**EXERCISE**
Take the data below and copy exactly the lines starting at the one with "Calculations on SbAl5PAs5" and finishing at the one with "With EDIP (force", both included.

----------------------------------------

DFT results

With LDA, we obtain for ZrSn3Se8 in P-3m1, #164 (+0.75% biaxial strain parallel to (0001)) an energy relative to the unstrained cell of 1.083 meV/atom and a mean in-plane stress, positive in tension of 0.932 GPa.
Calculations on AgS in C2/c, #15 (-2.4% biaxial strain parallel to (001)) with PBEsol yield a density of states within about 0.2 eV of the Fermi level of 0.365 states/eV per atom, a mean Fermi velocity of 5.864 10⁵ m/s, an energy relative to the unstrained cell of 4.426 meV/atom and a mean in-plane stress, positive in tension of -1.486 GPa.
With HSE06@PBE, we obtain for CdZnS2 in Pmc21 a computed smallest direct gap of 2.443 eV.
Calculations on alpha-Ga2O3 in R-3c, #167 with HSE06@PBE yield a computed smallest direct gap of 4.149 eV. Experimentally, it has a smallest direct gap of 5.3 eV (α (corundum)).
With PBEsol, we obtain for Ge11Si in Cm, #8 (+0.5% biaxial strain parallel to (010)) a volume of 22.9 Å³ per atom.
Calculations on L12 AuAg3 in Pm-3m with PBEsol yield a lattice constant a of 4.054 Å, a density of 12.97 g/cm³ and a mean distance to the nearest neighbour of 2.867 Å.
With PBE, we obtain for HfSiO4 in Cmmm a hole mass (harmonic mean over directions) of 1.717 m_e.
Calculations on Pb6SeS5 in C2/m, #12 (+1.5% biaxial strain parallel to (010)) with PET-OMat-S (machine-learned potential) yield an energy relative to the unstrained cell of 3.341 meV/atom and a mean in-plane stress, positive in tension of 1.275 GPa.
Calculations on CuZr in Pm-3m (-1% biaxial strain in the (111) plane) with PBEsol yield a volume of 16.6 Å³ per atom.
Calculations on LiAg2Al in P4/mmm, #123 (+0.5% biaxial strain parallel to (001)) with PBE (remark: without LO-TO splitting) yield a highest zone-center phonon frequency of 352 cm⁻¹.
With LDA, we obtain for CaGaSnH in P3m1, #156 a formation energy of -0.49 eV per atom.
With PBEsol, we obtain for BaCoOSe in Cmcm, #63 (-1.2% biaxial strain parallel to (001)) a volume of 19.3 Å³ per atom.
With PBEsol, we obtain for Sb2TiFeO6 in Pmm2 (remark: not the ground state) a volume of 13.0 Å³ per atom.
Calculations on MnFe2Si in Fm-3m (+1% uniaxial strain along [111]) with PBE yield a density of states within about 0.2 eV of the Fermi level of 1.003 states/eV per atom, a mean Fermi velocity of 1.323 10⁵ m/s, a spin polarisation near the Fermi level of 98.41 % and a largest spin moment on one atom of 2.435 μB.
With revPBE, we obtain for NiAg3 in P4/mmm, #123 (-1.5% axial strain in the [110] direction) (remark: doubtful) a density of states within about 0.2 eV of the Fermi level of 0.557 states/eV per atom.
With r2SCAN, we obtain for tetragonal perovskite SrRuO3 in I4/mcm, #140 (+2.4% axial strain in the [100] direction) a lattice constant c of 7.943 Å, a density of 6.388 g/cm³, a mean distance to the nearest neighbour of 2.107 Å, a shortest distance from Ru to its first shell of neighbours of 1.986 Å, a longest distance from Ru to its first shell of neighbours of 1.997 Å and a mean transverse strain of -0.706 %. In the lab, unstrained SrRuO3 (orthorhombic perovskite, Pnma) shows a density of 6518 kg/m³.
Calculations on WVO4 in P21/c, #14 (without spin polarization) with LDA+U yield a density of states within about 0.4 eV of the Fermi level of 0.396 states/eV per atom.
With LDA, we obtain for C11b MoSi2 a density of states within about 0.2 eV of the Fermi level of 0.086 states/eV per atom and an energy relative to the P6222 structure of -26.04 meV/atom.
With PET-MAD-S 1.6 (machine-learned potential), we obtain for Ta2I in C2/m a bulk modulus of 112 GPa.
With PBE, we obtain for AuCuV2Se4 in P-6m2, #187 (pressurized to 5 GPa) a volume of 18.1 Å³ per atom.
With HSE06, we obtain for La2AlTaO7 in Cmmm, #65 a computed band gap of 1.92 eV.
Calculations on SbAl5PAs5 in Cm, #8 with r2SCAN yield a volume of 23.6 Å³ per atom.
Calculations on tetragonal PbTiO3 (-0.8% axial strain in the [110] direction) with PET-OMat-S (machine-learned potential) (remark: doubtful: it relaxed to a cell whose proportions differ from the given one's by over 8%) yield an energy relative to the unstrained cell of 0.490 meV/atom and a uniaxial stress, positive in tension of -1.366 GPa.
With EDIP (force field), we obtain for 2H-SiC in P63mc, #186 (-1.5% axial strain in the [11-20] direction) an energy relative to the unstrained cell of 2.913 meV/atom and a uniaxial stress, positive in tension of -6.006 GPa.
Calculations on CuGe3Te4 in Cmmm, #65 (pressurized to 4 GPa) with WC yield a computed band gap of 0.00 eV.
With r2SCAN, we obtain for PrN in Fm-3m, #225 a volume of 16.1 Å³ per atom. In experiments on it, the volume is 16.93 Å³/atom (diffraction).
With SevenNet-l3i5 (machine-learned potential), we obtain for ZrO2 in C2/m, #12 a volume of 15.4 Å³ per atom. As measured, ZrO2 (P21/c) has a volume of 11.70 Å³/atom (diffraction).
Calculations on KO3Cl in R3m, #160 with PBEsol yield a computed smallest direct gap of 5.160 eV. In experiments on KO3Cl (P21/m), the band gap is 8.0 eV (reflection and photoemission yield spectra).
With LDA, we obtain for wurtzite HgS a volume of 24.8 Å³ per atom. In experiments on HgS (F-43m), the volume is 25.05 Å³/atom (diffraction).
Calculations on NbCuCo2 in P4/mmm, #123 with PBE (remark: without LO-TO splitting) yield a highest zone-center phonon frequency of 263 cm⁻¹.
With PBEsol, we obtain for Na2PdC2 in P-3m1, #164 (+1% biaxial strain parallel to (0001)) a volume of 18.3 Å³ per atom.
Calculations on WMoN2 in P3m1, #156 (P3m1-type order, 6% pairs of dissimilar atoms) with LDA yield a formation energy of -0.94 eV per atom.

----------------------------------------

**EXERCISE RESULT**
Calculations on SbAl5PAs5 in Cm, #8 with r2SCAN yield a volume of 23.6 Å³ per atom.
Calculations on tetragonal PbTiO3 (-0.8% axial strain in the [110] direction) with PET-OMat-S (machine-learned potential) (remark: doubtful: it relaxed to a cell whose proportions differ from the given one's by over 8%) yield an energy relative to the unstrained cell of 0.490 meV/atom and a uniaxial stress, positive in tension of -1.366 GPa.
With EDIP (force field), we obtain for 2H-SiC in P63mc, #186 (-1.5% axial strain in the [11-20] direction) an energy relative to the unstrained cell of 2.913 meV/atom and a uniaxial stress, positive in tension of -6.006 GPa.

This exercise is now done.